- Passage shown -
::::

· Rumtoo Engineering Team · Buying Guides · 8 min read
Hot Air Dryer vs Centrifugal Dryer: Final Moisture Control in Plastic Recycling
A centrifugal dryer spins off free surface water mechanically; a hot air (thermal) dryer evaporates the residual moisture a spin dryer physically cannot reach. They are sequential stages, not competitors. This guide explains which moisture each one removes, the energy gap between them, and when a recycling line actually needs the thermal stage versus when centrifugal drying alone is enough.

“Hot air dryer vs centrifugal dryer” is the wrong way to frame the drying stage for most recycling lines. The two machines remove different water from the same flakes at different points in the line — a centrifugal dryer throws off bulk surface water mechanically, and a hot air (thermal) dryer evaporates the thin residual film that mechanical force can no longer reach. On almost every wet washing line they run in sequence, not as alternatives. The real question is not which one to buy — it is whether your moisture target needs the thermal stage at all.
This guide explains what each dryer physically does, where each one hits its floor, the energy cost of pushing moisture lower, and how to decide by material and downstream process.
What a Centrifugal Dryer Does
A centrifugal dryer (also called a spin dryer or mechanical dewatering dryer) drives washed flakes up a vertical or horizontal rotor at high speed. Centrifugal force throws the water outward through a perforated screen while the flakes are conveyed up and out. It is purely mechanical — no heat, no evaporation.

::::

- Task description -
List the four topics named in the sentence of the passage on plastic recycling dryers that begins "This guide explains what each dryer physically does".

- Input data -

::::

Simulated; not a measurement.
{"formula": "CrRuIr4", "space_group": "C2/m", "property": "band gap", "method": {"name": "HSE06, without phonons or spin–orbit coupling", "program": "dft", "known_error": "In our tests HSE06 closed several narrow gaps, of up to 0.3 eV, and an optical one of 0.75 eV. A zero can also be false where the real crystal has a lower symmetry."}, "notes": ["The remaining notes are on the crystal's structure and ground state.", "r²SCAN puts the magnetic metals Cr, Fe and Co too low in energy beside many of their compounds, so one that has been made can seem unstable, most of all where that element is among its competing phases.", "r²SCAN can give a metal moments that are too large, or that the real one lacks, and can choose the wrong order."], "caution": "The crystal's structure or ground state is in some doubt; see the notes after the results.", "structure": {"cell": {"a": 4.672, "b": 8.099, "c": 4.669, "beta": 109.7}, "sites": [["Cr", "2a", 0, 0, 0], ["Ru", "2d", 0, 0.5, 0.5], ["Ir", "4g", 0, 0.3354, 0], ["Ir", "4h", 0, 0.1653, 0.5]], "relaxed_in": "r²SCAN", "starting_structure": "a calculated one from the Alexandria database"}, "values": {"band_gap_eV": 0.0}, "ground_state": {"method": "r²SCAN", "program": "dft", "energy_above_hull_meV_per_atom": 79, "band_gap_eV": 0.0, "band_gap_with_spin_orbit_eV": 0.0, "magnetic_order": "antiferromagnetic"}, "notes_on_the_results": {"notes": ["The remaining notes are on the crystal's structure and ground state.", "In its magnetic order, a distortion shifts atoms by up to 0.01 Å, which is averaged out in the structure that is given."]}, "run_times": {"this_property": ["HSE06 single point with band energies (12 atoms, 96 k-points, bands at 10 k-points, spin-polarised): 50 s on 16 vCPUs (AMD EPYC).", "HSE06 single point (12 atoms, 96 k-points, spin-polarised): 65 s on 16 vCPUs (Intel Xeon).", "Together these used 31 vCPU-minutes."]}}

::::

- Completed exercise -
- What each dryer physically does
- Where each one hits its floor
- The energy cost of pushing moisture lower
- How to decide by material and downstream process